The data must be given again in full, with no line altered.

Source data:
========================

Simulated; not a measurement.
{"formula": "Fe9Rh3B4", "space_group": "Pm", "property": "Bader charges", "method": {"name": "r²SCAN, with Bader's analysis of the density", "program": "our DFT code", "known_error": "In our tests on over 100 crystals, our DFT code's and VASP's mean charges of an element differed by 0.01 e in the median, and by about 0.3 e at most, in perchlorates, where our DFT code's match a calculation with all the electrons."}, "notes": ["Sites are numbered by element in the order of the structure's list, and are given only where an element's atoms differ by 0.05 e or more.", "A Bader charge is not an oxidation state: in a salt it's usually smaller, and in an alloy it also counts how the atoms share the space.", "Our own script averages the atoms' charges, and gives any maximum of the density on a bond between two like atoms of a non-metal or metalloid to those atoms.", "Electrons between the atoms, as in an electride, count as an atom's unless the density has a maximum there.", "The remaining notes are on the crystal's structure and ground state.", "r²SCAN puts the magnetic metals Cr, Fe and Co too low in energy beside many of their compounds, so one that has been made can seem unstable, most of all where that element is among its competing phases.", "r²SCAN can give a metal moments that are too large, or that the real one lacks, and can choose the wrong order."], "structure": {"cell": {"a": 4.45, "b": 6.923, "c": 5.457, "beta": 89.56}, "sites": [["Fe", "1a", 0, 0, 0], ["Fe", "2c", 0.0333, 0.3038, 0.7001], ["Fe", "2c", 0.2443, 0.3052, 0.1954], ["Fe", "2c", 0.5365, 0.187, 0.8499], ["Fe", "2c", 0.7474, 0.1922, 0.341], ["Rh", "1a", 0.2604, 0, 0.4958], ["Rh", "1b", 0.5107, 0.5, 0.5468], ["Rh", "1b", 0.7627, 0.5, 0.0484], ["B", "1a", 0.4601, 0, 0.1436], ["B", "1a", 0.8048, 0, 0.637], ["B", "1b", 0.3135, 0.5, 0.901], ["B", "1b", 0.966, 0.5, 0.4041]], "relaxed_in": "r²SCAN", "starting_structure": "a calculated one from the Materials Project"}, "values": {"mean_charges_e": {"Fe": 0.42, "Rh": -0.43, "B": -0.61}, "charges_of_unlike_sites_e": {"Fe1": 0.42, "Fe2": 0.45, "Fe3": 0.42, "Fe4": 0.38, "Fe5": 0.41, "B1": -0.7, "B2": -0.68, "B3": -0.52, "B4": -0.54}, "mean_basin_volumes_Å3": {"Fe": 10.1, "Rh": 14.9, "B": 8.2}}, "ground_state": {"method": "r²SCAN", "program": "our DFT code", "energy_above_hull_meV_per_atom": 62, "magnetic_order": "ferromagnetic"}, "run_times": {"this_property": ["Our DFT code, r²SCAN single point with Bader charges (16 atoms, 540 k-points, spin-polarised): 2.4 min on 16 vCPUs (AMD EPYC)."]}}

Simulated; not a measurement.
{"formula": "Cu2SnS3", "space_group": "Cc", "property": "surface energy and work function", "of": {"face": "(1 1 0)", "terminations": ["half a plane of Cu, with S at 0.50 Å, Cu at 0.90 Å and S at 1.43 Å beneath it as cut", "half a plane of Cu, with S at 0.18 Å beneath it as cut"]}, "method": {"name": "r²SCAN on a slab", "program": "dft", "known_error": "In our r²SCAN tests, work functions were 0.2 eV too low on average and up to 0.7 (37 faces of 16 crystals), and five elements' mean surface energies within 21% of measurement; compounds' are untested."}, "notes": ["The surface stress is rough: in our test on one face of a metal, it went from 0.8 to 1.9 N/m with the mesh and the thickness.", "The cut leaves half of one plane on each side, and a face that ends in a whole plane can have very different values.", "The cut breaks 11.5 Cu–S (2.29 to 2.32 Å) bonds per nm², for the two new faces together.", "The slab's two sides differ, so its energy and stress are their means, and any pair of numbers is in the order of the terminations.", "The slab is bare and stoichiometric. A learned potential (PET-OMat) chose its cut and starting positions, from which r²SCAN relaxed it, with its middle held. A reconstruction may have been missed, and no other thickness was tried.", "The values leave out spin–orbit coupling.", "The remaining notes are on the crystal's structure and ground state.", "r²SCAN puts Cu's and Ag's filled d levels too high, so such a compound's gap is typically 0.6 to 1.1 eV too narrow, and can close."], "caution": "Some of these results are doubtful; see the notes after them.", "values": {"mean_surface_energy_J_per_m2": 0.41, "work_function_eV": null, "mean_tensile_surface_stress_averaged_over_directions_N_per_m": -0.2, "outer_atoms_move_out_from_slab_middle_A": [{"Cu": -0.74}, {"Cu": -0.87}]}, "structure": {"cell": {"a": 6.642, "b": 11.503, "c": 6.664, "beta": 109.65}, "sites": [["Cu", "4a", 0, 0.0816, 0], ["Cu", "4a", 0.0091, 0.2478, 0.4991], ["Sn", "4a", 0.0205, 0.4071, 0.0164], ["S", "4a", 0.3707, 0.0904, 0.1166], ["S", "4a", 0.3752, 0.2608, 0.6348], ["S", "4a", 0.4056, 0.4154, 0.135]], "relaxed_in": "r²SCAN", "starting_structure": "a measured one from the Crystallography Open Database", "slab": {"atoms": 48, "thickness_A": 11.0, "surface_cell": {"a": 6.66, "b": 13.28, "gamma": 80.3}}}, "ground_state": {"method": "r²SCAN", "program": "dft", "energy_above_hull_meV_per_atom": 19, "magnetic_order": "none"}, "notes_on_the_results": {"notes": ["The crystal has next to no gap, but the slab has one of 0.39 eV, and its Fermi level is taken at the middle of that. So its levels are unreliable, and aren't given as values.", "Relaxing moves Cu atoms by up to 1.0 Å, so the values are of a face that has rearranged, and may no longer end as it was cut.", "Another cut of this face gives 0.44 J/m², as the mean of its two sides."]}, "run_times": {"this_property": ["The learned potential PET-OMat, first guess at the structure, which DFT may not use (12 atoms): 10 s on 4 vCPUs (AMD EPYC).", "The learned potential PET-OMat, screening and relaxations of candidate slabs, 3 runs (at most 112 atoms): from 60 s (1 face) to 5.7 min (14 faces) on 16 vCPUs (AMD EPYC), summing to 8.0 min.", "r²SCAN relaxation in a fixed cell, 4 runs (cell with vacuum, 5 steps): from 2.9 min (24 atoms, 36 k-points) to 11 min (48 atoms, 18 k-points) on 16 vCPUs, summing to 25 min.", "r²SCAN single point, 8 runs: from 32 s (12 atoms, 891 k-points) to 5.8 min (48 atoms, 45 k-points, cell with vacuum) on 16 vCPUs, summing to 19 min.", "r²SCAN single point with band energies, 2 runs (cell with vacuum): 4.0 min (24 atoms, 81 k-points, bands at 20 k-points) and 17 min (48 atoms, 45 k-points, bands at 17 k-points) on 16 vCPUs (AMD EPYC).", "Together these used 19 vCPU-hours.", "These runs were for 4 cuts of its faces together."]}}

========================

Response area:
Simulated; not a measurement.
{"formula": "Fe9Rh3B4", "space_group": "Pm", "property": "Bader charges", "method": {"name": "r²SCAN, with Bader's analysis of the density", "program": "our DFT code", "known_error": "In our tests on over 100 crystals, our DFT code's and VASP's mean charges of an element differed by 0.01 e in the median, and by about 0.3 e at most, in perchlorates, where our DFT code's match a calculation with all the electrons."}, "notes": ["Sites are numbered by element in the order of the structure's list, and are given only where an element's atoms differ by 0.05 e or more.", "A Bader charge is not an oxidation state: in a salt it's usually smaller, and in an alloy it also counts how the atoms share the space.", "Our own script averages the atoms' charges, and gives any maximum of the density on a bond between two like atoms of a non-metal or metalloid to those atoms.", "Electrons between the atoms, as in an electride, count as an atom's unless the density has a maximum there.", "The remaining notes are on the crystal's structure and ground state.", "r²SCAN puts the magnetic metals Cr, Fe and Co too low in energy beside many of their compounds, so one that has been made can seem unstable, most of all where that element is among its competing phases.", "r²SCAN can give a metal moments that are too large, or that the real one lacks, and can choose the wrong order."], "structure": {"cell": {"a": 4.45, "b": 6.923, "c": 5.457, "beta": 89.56}, "sites": [["Fe", "1a", 0, 0, 0], ["Fe", "2c", 0.0333, 0.3038, 0.7001], ["Fe", "2c", 0.2443, 0.3052, 0.1954], ["Fe", "2c", 0.5365, 0.187, 0.8499], ["Fe", "2c", 0.7474, 0.1922, 0.341], ["Rh", "1a", 0.2604, 0, 0.4958], ["Rh", "1b", 0.5107, 0.5, 0.5468], ["Rh", "1b", 0.7627, 0.5, 0.0484], ["B", "1a", 0.4601, 0, 0.1436], ["B", "1a", 0.8048, 0, 0.637], ["B", "1b", 0.3135, 0.5, 0.901], ["B", "1b", 0.966, 0.5, 0.4041]], "relaxed_in": "r²SCAN", "starting_structure": "a calculated one from the Materials Project"}, "values": {"mean_charges_e": {"Fe": 0.42, "Rh": -0.43, "B": -0.61}, "charges_of_unlike_sites_e": {"Fe1": 0.42, "Fe2": 0.45, "Fe3": 0.42, "Fe4": 0.38, "Fe5": 0.41, "B1": -0.7, "B2": -0.68, "B3": -0.52, "B4": -0.54}, "mean_basin_volumes_Å3": {"Fe": 10.1, "Rh": 14.9, "B": 8.2}}, "ground_state": {"method": "r²SCAN", "program": "our DFT code", "energy_above_hull_meV_per_atom": 62, "magnetic_order": "ferromagnetic"}, "run_times": {"this_property": ["Our DFT code, r²SCAN single point with Bader charges (16 atoms, 540 k-points, spin-polarised): 2.4 min on 16 vCPUs (AMD EPYC)."]}}

Simulated; not a measurement.
{"formula": "Cu2SnS3", "space_group": "Cc", "property": "surface energy and work function", "of": {"face": "(1 1 0)", "terminations": ["half a plane of Cu, with S at 0.50 Å, Cu at 0.90 Å and S at 1.43 Å beneath it as cut", "half a plane of Cu, with S at 0.18 Å beneath it as cut"]}, "method": {"name": "r²SCAN on a slab", "program": "dft", "known_error": "In our r²SCAN tests, work functions were 0.2 eV too low on average and up to 0.7 (37 faces of 16 crystals), and five elements' mean surface energies within 21% of measurement; compounds' are untested."}, "notes": ["The surface stress is rough: in our test on one face of a metal, it went from 0.8 to 1.9 N/m with the mesh and the thickness.", "The cut leaves half of one plane on each side, and a face that ends in a whole plane can have very different values.", "The cut breaks 11.5 Cu–S (2.29 to 2.32 Å) bonds per nm², for the two new faces together.", "The slab's two sides differ, so its energy and stress are their means, and any pair of numbers is in the order of the terminations.", "The slab is bare and stoichiometric. A learned potential (PET-OMat) chose its cut and starting positions, from which r²SCAN relaxed it, with its middle held. A reconstruction may have been missed, and no other thickness was tried.", "The values leave out spin–orbit coupling.", "The remaining notes are on the crystal's structure and ground state.", "r²SCAN puts Cu's and Ag's filled d levels too high, so such a compound's gap is typically 0.6 to 1.1 eV too narrow, and can close."], "caution": "Some of these results are doubtful; see the notes after them.", "values": {"mean_surface_energy_J_per_m2": 0.41, "work_function_eV": null, "mean_tensile_surface_stress_averaged_over_directions_N_per_m": -0.2, "outer_atoms_move_out_from_slab_middle_A": [{"Cu": -0.74}, {"Cu": -0.87}]}, "structure": {"cell": {"a": 6.642, "b": 11.503, "c": 6.664, "beta": 109.65}, "sites": [["Cu", "4a", 0, 0.0816, 0], ["Cu", "4a", 0.0091, 0.2478, 0.4991], ["Sn", "4a", 0.0205, 0.4071, 0.0164], ["S", "4a", 0.3707, 0.0904, 0.1166], ["S", "4a", 0.3752, 0.2608, 0.6348], ["S", "4a", 0.4056, 0.4154, 0.135]], "relaxed_in": "r²SCAN", "starting_structure": "a measured one from the Crystallography Open Database", "slab": {"atoms": 48, "thickness_A": 11.0, "surface_cell": {"a": 6.66, "b": 13.28, "gamma": 80.3}}}, "ground_state": {"method": "r²SCAN", "program": "dft", "energy_above_hull_meV_per_atom": 19, "magnetic_order": "none"}, "notes_on_the_results": {"notes": ["The crystal has next to no gap, but the slab has one of 0.39 eV, and its Fermi level is taken at the middle of that. So its levels are unreliable, and aren't given as values.", "Relaxing moves Cu atoms by up to 1.0 Å, so the values are of a face that has rearranged, and may no longer end as it was cut.", "Another cut of this face gives 0.44 J/m², as the mean of its two sides."]}, "run_times": {"this_property": ["The learned potential PET-OMat, first guess at the structure, which DFT may not use (12 atoms): 10 s on 4 vCPUs (AMD EPYC).", "The learned potential PET-OMat, screening and relaxations of candidate slabs, 3 runs (at most 112 atoms): from 60 s (1 face) to 5.7 min (14 faces) on 16 vCPUs (AMD EPYC), summing to 8.0 min.", "r²SCAN relaxation in a fixed cell, 4 runs (cell with vacuum, 5 steps): from 2.9 min (24 atoms, 36 k-points) to 11 min (48 atoms, 18 k-points) on 16 vCPUs, summing to 25 min.", "r²SCAN single point, 8 runs: from 32 s (12 atoms, 891 k-points) to 5.8 min (48 atoms, 45 k-points, cell with vacuum) on 16 vCPUs, summing to 19 min.", "r²SCAN single point with band energies, 2 runs (cell with vacuum): 4.0 min (24 atoms, 81 k-points, bands at 20 k-points) and 17 min (48 atoms, 45 k-points, bands at 17 k-points) on 16 vCPUs (AMD EPYC).", "Together these used 19 vCPU-hours.", "These runs were for 4 cuts of its faces together."]}}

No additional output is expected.